Mr. Obama, who leads in the race for the Democrats’ presidential nomination, has said he will meet with any leader of any state, including Iran’s Mr. Ahmadinejad, without preconditions.

“He would be willing to meet with the leadership of Pakistan, with the leadership of Iran, with the leadership in Syria and see if we can’t find common ground,” said Gen. McPeak. “I mean, some of those places aren’t real happy with al Qaeda either, especially Iran.”

Mr. Obama’s position does not seem much different than an edict from Republican stalwart James A. Baker III.

The former secretary of state has said he believes in talking to one’s enemies.
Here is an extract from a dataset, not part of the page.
{"log10_prefactor_per_second_at_400_C": 16.5, "arrhenius_activation_energy_eV_at_400_C": {"r²SCAN+rVV10": 0.53, "optB88-vdW": 0.72, "HSE06-D3(BJ)": 0.66}, "log10_rate_constant_per_second": {"r²SCAN+rVV10": [11.4, 12.6, "at once"], "rev-vdW-DF2": [12.4, "at once", "at once"], "optB88-vdW": [9.6, 11.2, 12.1], "HSE06-D3(BJ)": [10.1, 11.6, 12.5], "spread": [2.8, null, null]}}, "log10_share_of_sites_taken_if_it_did_not_react": {"r²SCAN+rVV10": [-7.2, -8.5, -9.2], "rev-vdW-DF2": [-8.2, -9.2, -9.9], "optB88-vdW": [-5.5, -7.1, -8.1], "HSE06-D3(BJ)": [-6.0, -7.5, -8.4], "spread": [2.7, 2.1, 1.8]}}, "reactions": [{"equation": "O–H* + MoCl₅ → O–MoCl₄* + HCl", "vibrations": "calculated and from the clean face and estimated", "over_its_transition_state_from_the_bound_molecule": {"log10_prefactor_per_second_at_400_C": 11.8, "arrhenius_activation_energy_eV_at_400_C": {"r²SCAN+rVV10": 0.7, "rev-vdW-DF2": 0.83, "optB88-vdW": 0.81, "HSE06-D3(BJ)": 0.87}, "log10_rate_constant_per_second": {"r²SCAN+rVV10": [5.0, 6.5, 7.5], "rev-vdW-DF2": [3.8, 5.5, 6.7], "optB88-vdW": [4.0, 5.7, 6.8], "HSE06-D3(BJ)": [3.4, 5.3, 6.5], "spread": [1.6, 1.2, 1.0]}}, "log10_chance_that_a_colliding_molecule_reacts_before_it_leaves": {"r²SCAN+rVV10": [-6.4, -6.0, -5.8], "rev-vdW-DF2": [-8.6, -7.8, -7.2], "optB88-vdW": [-5.6, -5.5, -5.3], "HSE06-D3(BJ)": [-6.7, -6.3, -6.0], "spread": [3.0, 2.3, 1.9]}, "log10_rate_per_site_per_second_if_it_were_the_only_reaction": {"r²SCAN+rVV10": [-2.2, -2.0, -1.7], "rev-vdW-DF2": [-4.5, -3.7, -3.2], "optB88-vdW": [-1.5, -1.4, -1.3], "HSE06-D3(BJ)": [-2.6, -2.2, -2.0], "spread": [3.0, 2.3, 1.9]}}, {"equation": "O–[C₈H₁₁O₂Si]* + MoCl₅ → O–MoCl₄* + [C₈H₁₁O₂Si]Cl, where the inhibitor's group is in square brackets", "vibrations": "estimated", "over_its_transition_state_from_the_bound_molecule": {"log10_prefactor_per_second_at_400_C": 11.8, "log10_rate_constant_per_second": {"r²SCAN+rVV10": [-8.1, -3.7, -0.8], "rev-vdW-DF2": [-8.7, -4.1, -1.2], "optB88-vdW": [-9.1, -4.4, -1.5], "HSE06-D3(BJ)": [-10.2, -5.3, -2.2], "spread": [2.1, 1.6, 1.4]}}, "log10_rate_per_site_per_second_if_it_were_the_only_reaction": {"r²SCAN+rVV10": [-15.3, -12.1, -10.1], "rev-vdW-DF2": [-16.9, -13.4, -11.1], "optB88-vdW": [-14.5, -11.5, -9.6], "HSE06-D3(BJ)": [-16.2, -12.8, -10.6], "spread": [2.4, 1.9, 1.5]}}]}}, "on_the_layer_with_one_molecule_missing": {"the_layer_alone": {"room_above_the_roomiest_site_Å": 4.5, "gap_eV": {"r²SCAN+rVV10": 4.47, "HSE06-D3(BJ)": 5.21}, "band_edges_from_the_vacuum_eV": {"r²SCAN+rVV10": {"highest_filled": -6.07, "lowest_empty": -1.6}, "HSE06-D3(BJ)": {"highest_filled": -6.48, "lowest_empty": -1.27}}, "dipole_e_Å": 0.29}, "binding": {"value": {"quantity": "adsorption energy of the whole precursor, which is negative where it binds", "eV": {"r²SCAN+rVV10": -1.19, "HSE06-D3(BJ)": -1.34, "optB88-vdW": -1.34, "rev-vdW-DF2": -1.0}, "agreement": "The slab's 4 methods with dispersion agree on the sign, and span 0.34 eV, or 29% of r²SCAN+rVV10's value."}, "held_by": "bonding of its Mo to the face's O", "shortest_distances_Å": {"its Mo to the face's O": 2.26}, "height_of_its_Mo_above_the_undisturbed_layer's_highest_heavy_atom_Å": -2.8, "bader_charge_of_the_bound_molecule_e": -0.1, "notes_on_the_results": {"doubts": ["The search met a form of the layer that lies 0.41 eV below the one that it was given, and its energies count from that."]}}, "reactions": [{"sort": "exchange of its Cl with the face's O–H", "equation": "O–H* + MoCl₅ → O–MoCl₄* + HCl", "outcome": "DFT converged a saddle, which in the learned potential leads from the whole precursor to the products. On the way in between the inhibitors, the potential found no hump that lay above both its own top of the reaction and a level 1.1 eV under the gas.", "values": [{"quantity": "energy of the saddle, from the layer and the gas apart", "eV": {"r²SCAN+rVV10": 0.04, "HSE06-D3(BJ)": -0.03, "optB88-vdW": -0.15, "rev-vdW-DF2": 0.17}, "agreement": "The slab's 4 methods with dispersion disagree on the sign, and span 0.32 eV, about a value near zero."}, {"quantity": "barrier, from the bound precursor to the saddle", "eV": {"r²SCAN+rVV10": 1.22, "HSE06-D3(BJ)": 1.3, "optB88-vdW": 1.19, "rev-vdW-DF2": 1.17}, "agreement": "The slab's 4 methods with dispersion span 0.13 eV, or 11% of r²SCAN+rVV10's value."}, {"quantity": "that top less the same reaction's on the clean face, each from its own reactants apart, in its own cell and at its own best site, which needn't be the same one", "eV": {"r²SCAN+rVV10": 0.45, "HSE06-D3(BJ)": 0.48, "optB88-vdW": 0.47, "rev-vdW-DF2": 0.48}, "agreement": "The slab's 4 methods with dispersion agree on the sign, and span 0.03 eV, or 7% of r²SCAN+rVV10's value."}, {"quantity": "reaction energy with all the products on the surface, from the layer and the gas apart", "eV": {"r²SCAN+rVV10": -0.77, "HSE06-D3(BJ)": -1.02, "optB88-vdW": -0.99, "rev-vdW-DF2": -0.65}, "agreement": "The slab's 4 methods with dispersion agree on the sign, and span 0.37 eV, or 48% of r²SCAN+rVV10's value."}, {"quantity": "reaction energy with its last product in the gas, from the layer and the gas apart", "eV": {"r²SCAN+rVV10": -0.43, "HSE06-D3(BJ)": -0.66, "optB88-vdW": -0.6, "rev-vdW-DF2": -0.33}, "agreement": "The slab's 4 methods with dispersion agree on the sign, and span 0.33 eV, or 77% of r²SCAN+rVV10's value."}], "states": [{"state": "the reaction's top", "energy_eV": 0.04, "lengths_Å": {"H93–Cl145": 1.46, "Mo144–O92": 1.97, "O92–H93": 1.33, "Mo144–Cl145": 2.66}, "height_of_its_Mo_above_the_undisturbed_layer's_highest_heavy_atom_Å": -2.9, "bonded_neighbours_Å": {"O92": "Si71 1.68, Mo144 1.97", "H93": "Cl145 1.46", "Mo144": "O92 1.97, Cl149 2.24, Cl148 2.27, Cl146 2.30, Cl147 2.33, Cl145 2.66", "Cl145":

But Mr. Bush has shown no interest in meeting with Mr. Ahmadinejad or Syrian strongman Bashar Assad, whose country is allowing al Qaeda suicide bombers to pass through on their way to deadly missions in Iraq.

Asked whether Mr. Obama would meet with al Qaeda’s Osama bin Laden, who has declared war on the United States, Gen. McPeak said, “No. Bin Laden doesn’t represent any country or legitimate government anywhere.”

Added Gen. McPeak, who switched from being a Republican to a Democrat over Mr. Bush’s decision to invade Iraq: Mr. Obama “believes in a strong America and he understands that includes a military dimension. … He wants a strong military.”